The mocking bird represents the innocent. Two who are like the mockingbird are Tom Robinson and Boo Radley. Both have not set out to harm anyone. Boo tries to please the children by leaving small gifts, while Tom attempts to help Mayella and ends up in court for his efforts.
The theme is especially strong in both chapters ten and thirty. In chapter ten, after the children are presented with air rifles, the are cautioned against shooting mocking birds. As Miss Maudie explains, the "don't do one thing but make music for us to enjoy". Atticus further states they are not harmful to anyone else. They don't tear up people's property or make nuisances of themselves.

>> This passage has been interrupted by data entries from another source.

Relaxed point defects in RbAgCO3 (Ibca)

Each is one defect in a periodic cell, named by the atoms that it adds and removes. Nearby atoms may have rearranged, and its site needn't be the most stable one. Unless it was free, the lattice is the bulk crystal's, which may come from another functional.

Rb in place of one O atom (Ag16C16O47Rb17, charge +3), loosely relaxed in r2SCAN:
96
Lattice="-2.957 -3.021 10.5188 -11.8282 0 0 -5.9141 -12.0841 0" pbc="T T T"
Ag -16.274 -11.21 0.006
Ag -2.606 -3.248 0.044
Ag -1.351 -0.692 0.025
Ag -4.51 -5.331 0.061
Ag -10.414 -2.072 0.114
Ag -7.61 -0.825 0.103
Ag -7.143 -3.833 0.152
Ag -11.986 -4.387 1.026
O -11.042 -8.314 1.844
O -6.585 -6.738 1.838
O -9.851 -5.127 1.773
O -15.581 -11.416 1.94
O -9.636 -11.373 1.946
O -13.991 -9.771 1.901
O -8.049 -9.731 1.911
O -5.009 -8.387 1.884
O -12.63 -6.658 1.855
O -5.284 -2.319 1.901
O -3.804 -5.348 2.026
O -8.099 -3.691 1.992
O -6.85 -0.667 2.018
O -0.86 -0.659 2.044
O -2.186 -3.733 2.061
O -11.13 -2.322 2.064
C -14.776 -10.589 2.541
C -5.81 -7.557 2.486
C -11.804 -7.482 2.465
C -9.009 -4.478 2.515
C -8.844 -10.537 2.553
C -6.034 -1.512 2.588
C -2.989 -4.583 2.669
C -11.927 -1.482 2.688
Rb -8.814 -7.496 3.596
Rb -11.803 -10.573 3.686
Rb -5.895 -10.548 3.736
Rb -14.735 -7.607 3.653
O -11.796 -7.456 3.738
O -14.764 -10.571 3.816
O -8.854 -10.502 3.827
O -5.841 -7.548 3.764
O -9.03 -4.579 3.794
Rb -6.001 -4.533 3.784
Rb -8.93 -1.545 3.817
Rb -3.07 -1.46 3.773
O -2.94 -4.634 3.939
O -5.972 -1.527 3.864
O -11.933 -1.494 3.958
Rb -11.84 -4.48 4.108
Rb -11.531 -7.678 6.414
Rb -14.7 -10.979 6.54
O -11.749 -10.642 6.539
Rb -6.057 -7.627 6.52
Rb -8.699 -10.639 6.643
O -17.559 -10.524 6.582
O -14.742 -13.848 6.68
Rb -11.785 -13.69 6.698
O -8.827 -13.571 6.652
O -14.525 -7.982 6.723
O -8.809 -7.596 6.684
O -5.863 -4.667 6.716
Rb -8.861 -4.643 6.701
Rb -14.699 -4.318 6.672
Rb -17.686 -13.632 6.817
O -11.854 -4.833 6.763
C -15.015 -7.426 7.632
C -11.709 -10.657 7.812
C -8.846 -13.554 7.931
C -17.511 -10.494 7.854
C -14.701 -13.799 7.956
C -8.808 -7.63 7.966
C -11.885 -4.754 8.034
C -5.748 -4.655 7.982
O -10.846 -9.888 8.421
O -16.669 -9.653 8.417
O -9.662 -12.746 8.533
O -12.576 -11.385 8.46
O -18.268 -11.291 8.535
O -15.488 -6.841 8.517
O -19.871 -14.36 8.567
O -15.444 -12.93 8.571
O -7.982 -8.43 8.563
O -9.638 -6.855 8.608
O -11.115 -3.903 8.625
O -4.949 -3.814 8.553
O -7.982 -2.53 8.581
O -12.721 -5.533 8.683
O -6.431 -5.545 8.682
Rb -12.731 -8.261 9.58
Ag -9.996 -10.037 10.345
Ag -7.989 -4.986 10.288
Ag -13.27 -11.44 10.425
Ag -16.209 -9.836 10.414
Ag -13.209 -14.33 10.51
Ag -16.197 -12.97 10.502
Ag -10.342 -12.903 10.482
Ag -7.168 -11.268 10.484

Rb in place of one O atom (Ag16C16O47Rb17, charge +2, atomic moments summing to 0.8 μB), loosely relaxed in r2SCAN:
96
Lattice="-2.957 -3.021 10.5188 -11.8282 0 0 -5.9141 -12.0841 0" pbc="T T T"
Ag -6.998 -10.03 0.073
Ag -4.801 -5.033 0.104
Ag -13.595 -3.655 0.062
Ag -9.29 -8.615 0.339
Ag -14.368 -6.528 0.397
O -9.644 -5.293 1.736
O -11.072 -8.363 1.776
O -12.604 -6.688 1.802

The mockingbirds are silent in the showdown with the rabid dog, as Atticus shoots it.
In chapter thirty, Scout reasons with her father not top reveal Boo Radley's part in the Ewell killing, because it would be "like killin' a mockingbird". Scout knows that the town would refuel their scrutiny and humiliation of Boo, who was out only to protect the children. Nothing good would come of revealing his assistance.
When Atticus gives Jem and Scout air-rifles, he tells them they can "shoot all the bluejays [they] want" but that "it's a sin to kill a mockingbird."
Miss Maudie explains Atticus's statement to Scout by saying, "Mockingbirds don't do one thing but make music for us to enjoy . . . they don't do one thing but sing their hearts out for us. That's why it's a sin to kill a mockingbird."
The mockingbird most obviously represents the innocent who is not protected by society. Just as a careless shooter might hurt an innocent mockingbird, so are innocent people hurt by those who are careless or who have evil intentions. Two of the major "mockingbirds" in the novel are Boo Radley and Tom Robinson.